Task goal: Decide whether each of these statements agrees with the text about kiosks and robots in fast food restaurants. Reply to each with yes or no and quote the deciding words of the text exactly. (a) Only some of the McDonald’s locations in France have installed kiosks. (b) The meat-flipping robot can produce 360 burgers in an hour. (c) The unemployment rate in France is given as below 10 percent.

Text section:
--------------------------------
Panera’s 1,800 nationwide locations are at the forefront of modernizing the way customers experience fast food restaurants. As soon as 2016, the bread and pasta joint will have replaced all of their cashiers with kiosks.

Shaich, who donated $35,800 to the Obama Victory Fund, told USA Today that the move is part of an effort to “never have a customer wait,” but there is growing evidence that as pressure to raise wages builds, employers will turn to wage-free robots to avoid dramatic payroll hikes.

Fast food establishments in European countries with high minimum wages have already begun to replace some of their workforce with automated employers.

All of McDonald’s locations in France, for example, have installed kiosks to substitute and supplement human employees. The kiosks have allowed McDonald’s to avoid some of the high payroll costs of dealing with France’s minimum wage, which currently sits at $12.22 an hour in U.S. dollars. The European country is also suffering from an unemployment rate of over 10 percent.

Although the technology has not been widely adopted, equipment exists to replace almost all of the fast food workforce.

Momentum Machine’s meat-flipping robot, which can turn out 360 juicy burgers in an hour, could “allow a restaurant to spend approximately twice as much on high quality ingredients,” based on the labor costs, the company estimates.
--------------------------------
Extracted information:

DFT results

rock-salt YbSe [Fm-3m] | optB86b-vdW | isotropic shear modulus: 42.5 GPa | E (polycrystalline average): 102 GPa | orientation-averaged Poisson's ratio: 0.205 | elastic stiffness coefficient c11: 154 GPa | elastic stiffness coefficient c12: 9.8 GPa | elastic stiffness coefficient c13: 9.8 GPa
inverse spinel Fe2NiO4 [Imma] | optB86b-vdW | isotropic shear modulus: 60.0 GPa | E (polycrystalline average): 162 GPa | orientation-averaged Poisson's ratio: 0.352 [experiment: Fe2NiO4 (Fd-3m): shear modulus = 73.4 GPa (polycrystal, 298 K), Young's modulus = 180 GPa, Poisson's ratio = 0.327 (polycrystal, 298 K)]
NaSi3BO8 [P-1] | r²SCAN+D3 | isotropic shear modulus: 51.4 GPa | E (polycrystalline average): 127 GPa | orientation-averaged Poisson's ratio: 0.233 | elastic stiffness coefficient c11: 232 GPa | elastic stiffness coefficient c12: 14.1 GPa | elastic stiffness coefficient c13: 52.4 GPa
rock-salt CaO [Fm-3m] | BLYP | isotropic shear modulus: 72.0 GPa | E (polycrystalline average): 175 GPa | orientation-averaged Poisson's ratio: 0.214 | elastic stiffness coefficient c11: 190 GPa | elastic stiffness coefficient c12: 57.8 GPa | elastic stiffness coefficient c13: 57.8 GPa [experiment: shear modulus = 80.59 GPa (300 K), Young's modulus = 181 GPa (polycrystal, 273 K), Poisson's ratio = 0.21 (lime), C11 = 226 GPa, C12 = 59 GPa (NaCl type, single crystal, 298 K, adiabatic)]
CuCs2Cl4 [Pnma] | LDA | isotropic shear modulus: 5.49 GPa | E (polycrystalline average): 15.1 GPa | orientation-averaged Poisson's ratio: 0.371 | elastic stiffness coefficient c11: 31.8 GPa | elastic stiffness coefficient c12: 9.4 GPa | elastic stiffness coefficient c13: 16.2 GPa
orthorhombic GaLaO3 | r²SCAN+D3 | isotropic shear modulus: 90.0 GPa | E (polycrystalline average): 232 GPa | orientation-averaged Poisson's ratio: 0.290 | elastic stiffness coefficient c11: 302 GPa | elastic stiffness coefficient c12: 108 GPa | elastic stiffness coefficient c13: 117 GPa
monazite CePO4 | GGA-PBE | isotropic shear modulus: 47.5 GPa | E (polycrystalline average): 124 GPa | orientation-averaged Poisson's ratio: 0.300 | elastic stiffness coefficient c11: 225 GPa | elastic stiffness coefficient c12: 69.5 GPa | elastic stiffness coefficient c13: 69.3 GPa [experiment: shear modulus = 58 GPa (polycrystal), Young's modulus = 150 GPa (polycrystal)]
skutterudite Os4CeP12 | rVV10 | isotropic shear modulus: 115 GPa | E (polycrystalline average): 278 GPa | orientation-averaged Poisson's ratio: 0.211 | elastic stiffness coefficient c11: 318 GPa | elastic stiffness coefficient c12: 81.4 GPa | elastic stiffness coefficient c13: 81.4 GPa
iodargyrite (AgI) | revTPSS | isotropic shear modulus: 4.83 GPa | E (polycrystalline average): 13.7 GPa | orientation-averaged Poisson's ratio: 0.416 | elastic stiffness coefficient c11: 34.1 GPa | elastic stiffness coefficient c12: 25.1 GPa | elastic stiffness coefficient c13: 22.3 GPa [experiment: shear modulus = 4.4 GPa (β), Young's modulus = 12 GPa (β), Poisson's ratio = 0.4 (β), C11 = 29.3 GPa (295 K), C12 = 21.3 GPa (wurtzite, 298 K), C13 = 19.6 GPa (wurtzite, 298 K)]
NaOsO3 [Pnma] | optB86b-vdW | isotropic shear modulus: 91.8 GPa | E (polycrystalline average): 231 GPa | orientation-averaged Poisson's ratio: 0.259 | elastic stiffness coefficient c11: 283 GPa | elastic stiffness coefficient c12: 72.2 GPa | elastic stiffness coefficient c13: 147 GPa
monoclinic MnCuO2 | PBE0 | isotropic shear modulus: 46.0 GPa | E (polycrystalline average): 122 GPa | orientation-averaged Poisson's ratio: 0.332 | elastic stiffness coefficient c11: 119 GPa | elastic stiffness coefficient c12: 53.9 GPa | elastic stiffness coefficient c13: 73.3 GPa
MnB4 [P21/c] | GGA-PBE | isotropic shear modulus: 240 GPa | E (polycrystalline average): 557 GPa | orientation-averaged Poisson's ratio: 0.162 | elastic stiffness coefficient c11: 524 GPa | elastic stiffness coefficient c12: 88.5 GPa | elastic stiffness coefficient c13: 103 GPa
calcite-type CoCO3 | r²SCAN+U | isotropic shear modulus: 61.5 GPa | E (polycrystalline average): 160 GPa | orientation-averaged Poisson's ratio: 0.301 | elastic stiffness coefficient c11: 267 GPa | elastic stiffness coefficient c12: 113 GPa | elastic stiffness coefficient c13: 83.9 GPa
Ga5Y3O12 [Ia-3d] | vdW-DF3-opt2 | isotropic shear modulus: 83.5 GPa | E (polycrystalline average): 214 GPa | orientation-averaged Poisson's ratio: 0.283 | elastic stiffness coefficient c11: 268 GPa | elastic stiffness coefficient c12: 113 GPa | elastic stiffness coefficient c13: 113 GPa [experiment: shear modulus = 92 GPa (garnet, single crystal, average from measured elastic constants, Brillouin scattering), Young's modulus = 235 GPa (garnet, single crystal, average from measured elastic constants, Brillouin scattering), Poisson's ratio = 0.28 (garnet, single crystal, average from measured elastic constants, Brillouin scattering), C11 = 290.3 GPa (garnet, single crystal, 300 K), C12 = 117.3 GPa (garnet, single crystal, 300 K)]
fluorite-type SrCl2 [Fm-3m] | SCAN | isotropic shear modulus: 19.1 GPa | E (polycrystalline average): 49.8 GPa | orientation-averaged Poisson's ratio: 0.303 | elastic stiffness coefficient c11: 81.1 GPa | elastic stiffness coefficient c12: 22.8 GPa | elastic stiffness coefficient c13: 22.8 GPa [experiment: shear modulus = 16.1 GPa (fluorite), Poisson's ratio = 0.313 (fluorite, 300 K, Hill average of single-crystal constants, pulse ultrasonic elastic constants), C11 = 70.2 GPa (195 K, ultrasonic pulse echo), C12 = 16.4 GPa (195 K, ultrasonic pulse echo)]
rutile FeF2 | HSE06+D3 (remark: D3 may have made this false) | isotropic shear modulus: 35.3 GPa | E (polycrystalline average): 95.6 GPa | orientation-averaged Poisson's ratio: 0.354 | elastic stiffness coefficient c11: 126 GPa | elastic stiffness coefficient c12: 98.2 GPa | elastic stiffness coefficient c13: 91.1 GPa [experiment: C11 = 126.5 GPa (1.5 K), C12 = 98.7 GPa (at 1.5 K), C13 = 88.81 GPa (298 K)]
Calculated properties

GdLaNi4 in F-43m, on the lattice of GdLaPt4 | DFT-PBEsol | largest spin moment on one atom 6.796 μB
fcc metallic silver | DFT-r2SCAN | volume 17.3 Å³ per atom; vs measured: volume 17.05 Å³/atom (293 K, diffraction)
LiAg3I4 in C2/m | MACE-MPA-0 (machine-learned potential) | lowest optical phonon at the zone centre (negative if imaginary) 16.90 cm⁻¹
Rb2CrF6 in Fm-3m, +3% biaxial strain in the (001) plane, other dimensions held | DFT-PBE (remark: doubtful: the average over energy may be far from the value at the Fermi level itself, and can even change the other way) | density of states within about 0.2 eV of the Fermi level 0.836 states/eV per atom
Zn3InScO6 in R3m, on the lattice of Zn3InGaO6 | SCAN | calculated band gap 1.77 eV
MnNiF4 in Cmmm | DFT-PBEsol | calculated band gap 0.51 eV
SiGe in P3m1, at 4 GPa | Tersoff (force field) (remark: without LO-TO splitting) | highest zone-center phonon 543 cm⁻¹; vs measured: Si0.5Ge0.5 (diamond-type random alloy, Fd-3m): highest zone-centre phonon 490 cm⁻¹ (film, 300 K, Raman scattering)
GeSSe in Pc | DFT (LDA) | hole mass (harmonic mean over directions) 0.497 m_e
PVO4 in Cmmm | HSE03 | magnetic moment 0.00 μB per atom
LaNiGa in P2_1/c | DFT-PBE | largest spin moment on one atom 0.000 μB
YIn4N5 in I4/m | DFT-PBEsol | hole mass (harmonic mean over directions) 0.563 m_e
NbP (niobium monophosphide) in I4_1md, -3% biaxial strain in the (110) plane | RPBE (remark: without LO-TO splitting) | highest zone-center phonon 409 cm⁻¹; vs measured: unstrained NbP (I41md): highest zone-centre phonon 391 cm⁻¹ (single crystal, Raman at room temperature)
HfZrCN in P2/m, P2/m order with 25% unlike pairs | TPSS | density of states within about 0.4 eV of the Fermi level 0.237 states/eV per atom
MnFe5 in P2/m, -1% biaxial strain in the (010) plane | DFT-PBEsol | density of states within about 0.2 eV of the Fermi level 1.036 states/eV per atom | spin polarisation near the Fermi level 43.26 % | largest spin moment on one atom 2.158 μB | energy relative to the unstrained cell 3.064 meV/atom | mean in-plane stress, positive in tension -4.713 GPa
ZrMnAuIn in P4mm, +3% biaxial strain in the (110) plane | SevenNet-l3i5 (machine-learned potential) (remark: doubtful: it relaxed to a cell whose proportions differ from the given one's by over 8%) | energy relative to the unstrained cell 12.41 meV/atom | mean in-plane stress, positive in tension 3.306 GPa
PbS (lead sulphide), 2D sheet | DFT-PBEsol | calculated smallest direct gap 1.504 eV
ScSbSe2Te, 2D sheet, +2% biaxial strain in its plane | rSCAN | energy relative to the unstrained cell 6.675 meV/atom | mean in-plane stress, positive in tension 1.838 N/m
wurtzite gallium monoarsenide in P6_3mc | r²SCAN+rVV10 (remark: without LO-TO splitting) | highest zone-center phonon 269 cm⁻¹; vs measured: GaAs (P63mc): highest zone-centre phonon 267 cm⁻¹ (nanostructure, Raman scattering at room temperature)
TaSiCSn in P3m1, at 20 GPa | CHGNet 0.3.0 (machine-learned potential) | volume 15.2 Å³ per atom
Sn2HfRuO6 in Fm-3m | DFT-PBEsol (remark: doubtful: the run may have ended in a false, metastable or unconverged electronic or spin state) | formation energy -1.75 eV per atom
Y2GeSiO7 in Cm, +2% biaxial strain in the (001) plane, other dimensions held | WC | calculated band gap 4.25 eV
Sn3Ge3Si4 in Imm2, +1.5% uniaxial strain along [010], other dimensions held | r²SCAN+rVV10 | density of states within about 0.2 eV of the Fermi level 0.079 states/eV per atom
Mg4HgO5 in R-3m | DFT-PBE (remark: doubtful) | hole mass (harmonic mean over directions) 1.508 m_e
TiSnAs2Se2 in Imm2 | MACE-MPA-0 (machine-learned potential) | lowest optical phonon at the zone centre (negative if imaginary) 14.90 cm⁻¹
In4Se3S in R3m | PET-OMat-S+D3(BJ) (machine-learned potential) (remark: without LO-TO splitting) | highest zone-center phonon 257 cm⁻¹
GaAlB2N4 in Cm, Cm order with 46% unlike pairs | PW91 | volume 8.6 Å³ per atom
Al4GaN5 in R3m | DFT (LDA) | hole mass (harmonic mean over directions) 0.699 m_e
Ta3VO10 in Pm, on the lattice of Ta3NbO10 | DFT (LDA) | mean distance to the nearest neighbour 1.808 Å | mean distance from the V site to its 5 nearest neighbours 1.795 Å
PbO (plumbous oxide), 2D sheet, +0.5% biaxial strain in its plane | DFT-PBE | energy relative to the unstrained cell 0.244 meV/atom | mean in-plane stress, positive in tension 0.262 N/m
CuZn2O3 in P3m1 | DFT-r2SCAN | magnetic moment 0.17 μB per atom
NiPtGeSi in Pm | BLYP | density of states at the Fermi level 0.316 states/eV per atom
α-trimanganese tetroxide, -1% biaxial strain in the (100) plane | DFT-PBEsol (remark: not the ground state) | density of states within about 0.4 eV of the Fermi level 0.327 states/eV per atom | spin polarisation near the Fermi level 26.78 % | largest spin moment on one atom 3.753 μB | energy relative to the unstrained cell 1.733 meV/atom | mean in-plane stress, positive in tension -2.287 GPa; vs measured: unstrained Mn3O4 (hausmannite, I41/amd): ordered moment 4.34 μB (for Mn, 4.7 K, tetrahedral A site)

crystal	symmetry	case	functional	remark	result	expt.
Hf2N(11-20)	P-3m1	14.4 Å thin film	DFT (PBEsol)	-	D(E) averaged from about 0.2 eV below to about 0.2 eV above EF 0.723 states/eV per atom	-
WSTe	Pm	-	optB88-vdW	-	computed minimum direct band gap 1.049 eV	-
Mn5Fe3	Cmmm	point defect N_{i}×, supercell of 32 atoms, under manganese-rich conditions	PET-OMat-S (machine-learned potential)	-	ΔEf -0.71 eV	-
KNa2Sb(110)	Fm-3m	13.6 Å thin film	HISS	-	computed minimum direct band gap 1.142 eV	KNa2Sb (cubic, Fm-3m): band gap = 1.0 eV (p-type photocathode)
Ag4Al3(100)	Immm	4.6 Å thin film	r2SCAN meta-GGA	-	average nearest-neighbor distance ⟨dNN⟩ 2.739 Å; distance between the top and bottom atomic planes of the slab 3.034 Å; smallest interatomic separation 2.694 Å	-
ZrNb2N(100)	P4/nmm	6.6 Å thin film	r2SCAN+SOC	-	D(E) averaged from about 0.2 eV below to about 0.2 eV above EF 0.895 states/eV per atom	-
LiAlSe2	I-42d	point defect V_{Se}×, 32-atom supercell, referenced to the pure elements	DFT-LDA	doubtful: it includes the strain energy of another functional's geometry	ΔEf 3.32 eV	-
Bi2FeAlO6	R-3	-	DFT-LDA	not the ground state	largest atomic spin magnetic moment 4.106 Bohr magnetons	-
Ba2ThS6	P42/nmc	(100) surface, 5.5 Å film	r2SCAN meta-GGA	-	computed minimum direct band gap 2.382 eV	bulk Ba2ThS6 (P42/nmc): band gap = 2.46 eV (optical measurement)
CdZn2Se2Te	Cm	neutral Se vacancy (next to 1 Cd and 3 Zn), 36-atom cell, from the pure elements	r2SCAN meta-GGA	-	ΔEf 3.42 eV	-
NbSi3C4	Pm	point defect C_{Si}× (site 1 of 6), 32-atom supercell, referenced to the pure elements	DFT (PBEsol)	-	ΔEf 4.55 eV	-
MgZnS2	P-4m2	neutral He interstitial, under +1.5% of biaxial strain in the (001) plane, 32-atom cell, from the pure elements	HSE06 hybrid DFT	doubtful: it includes the strain energy of another functional's geometry	ΔEf 0.70 eV	-
NbAs2	C2/m	point defect Bi_{As} (8-fold site), substitution level 1/24	rev-vdW-DF2	doubtful: it includes the strain energy of another functional's geometry	substitution energy E_sub 1.59 eV	-
MgHfO3	R-3	(10-11) surface, 8.7 Å film	HSEsol	-	computed minimum direct band gap 5.313 eV	-
GaAlS2Se	Cm	-	r2SCAN+rVV10	doubtful	electron effective mass 0.26 mₑ	-
PdCuZn2	P4/mmm	neutral Pd vacancy, 32-atom cell	HSE06 hybrid DFT	-	D(E) averaged from about 0.4 eV below to about 0.4 eV above EF 0.257 states/eV per atom	-
RbFeS2	Immm	point defect Mg_{Fe}, substitution level 1/8	HSE06 hybrid DFT	-	computed max. energy gap near EF 1.560 eV; computed highest occupied to lowest unoccupied eigenvalue gap 0.375 eV; total magnetization of the cell 4 Bohr magnetons; largest atomic spin magnetic moment 3.700 Bohr magnetons	-
Ti3Ir2NiAl3	P-62m	point defect Si_{Al}, substitution level 1/9	r2SCAN meta-GGA	-	cell length a 7.090 Å; cell parameter along the c axis 3.019 Å; average distance from the dopant site to its 2 nearest neighbors 2.312 Å; ΔV_atom/V_atom -0.709 %	-
Ga4S3Te3	Cm	-	r2SCAN+D3(BJ)	-	D(E) averaged from about 0.2 eV below to about 0.2 eV above EF 0.181 states/eV per atom	-
Ca6Ag16N	Im-3m	-	DFT (PBEsol)	-	D(E) averaged from about 0.4 eV below to about 0.4 eV above EF 0.370 states/eV per atom	-
LaPt2Zn4	P4_2/mnm	-	r2SCAN+SOC	-	D(E) averaged from about 0.4 eV below to about 0.4 eV above EF 0.366 states/eV per atom	-
K5PtAuO2	P4/mmm	point defect H_{i}×, 36-atom supercell, referenced to the pure elements	DFT (PBEsol)	-	ΔEf 0.00 eV	-
TaNb2W8	C2/m	(001) surface, 6.9 Å film	DFT (PBEsol)	-	D(E) averaged from about 0.2 eV below to about 0.2 eV above EF 0.922 states/eV per atom	-
Heusler MnCo2Ge	-	point defect Fe_{Ge}, substitution level 1/8	r2SCAN meta-GGA	-	D(E) averaged from about 0.4 eV below to about 0.4 eV above EF 0.388 states/eV per atom; spin polarization near the Fermi level 55.07 %; total magnetization of the cell 44.03 Bohr magnetons; largest atomic spin magnetic moment 3.232 Bohr magnetons	-
RaSnF6(11-20)	R-3	11.3 Å thin film	DFT (PBEsol)	-	surface energy γ 0.21 J m-2	-
CoTeMoO6	P2_12_12	-	r2SCAN+rVV10	not the ground state	reciprocal of the direction-averaged inverse hole effective mass 5.899 mₑ; largest atomic spin magnetic moment 2.646 Bohr magnetons	ordered moment = 3.59 μB (for Co, 2 K, powder neutron diffraction)
YCu2Zn	Pnma	(100) surface, 3.4 Å film	DFT-LDA	-	vacuum work function 3.53 eV	-
BaAu2In	R-3m	point defect Sr_{Ba}, substitution level 1/8	optB88-vdW	doubtful: it includes the strain energy of another functional's geometry	substitution energy E_sub 0.07 eV	-
YRh4Ga2Al(10-10)	R-3m	6.2 Å thin film	MACE-MPA-0 (machine-learned potential)	-	surface energy γ 1.57 J m-2	-
La2Pd2Cu	C2/m	point defect Zn_{Cu}, substitution level 1/6	r2SCAN meta-GGA	-	D(E) averaged from about 0.4 eV below to about 0.4 eV above EF 0.711 states/eV per atom	-
Ca2PdH4	I4/mmm	point defect V_{Ca}×, 35-atom supercell, referenced to the pure elements	r2SCAN meta-GGA	-	ΔEf 5.92 eV	-
Hf4Fe4Ir2Rh2Al3In	Fmm2	-	DFT (PBEsol)	-	D(E) averaged from about 0.4 eV below to about 0.4 eV above EF 0.307 states/eV per atom; mixing energy relative to Hf2Fe2IrRhAl2 and Hf2Fe2IrRhIn2 in the P-4m2 structure 4.221 meV atom⁻¹	-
--------------------------------
Task output:
(a) No: “All of McDonald’s locations in France, for example, have installed kiosks”
(b) Yes: “can turn out 360 juicy burgers in an hour”
(c) No: “an unemployment rate of over 10 percent”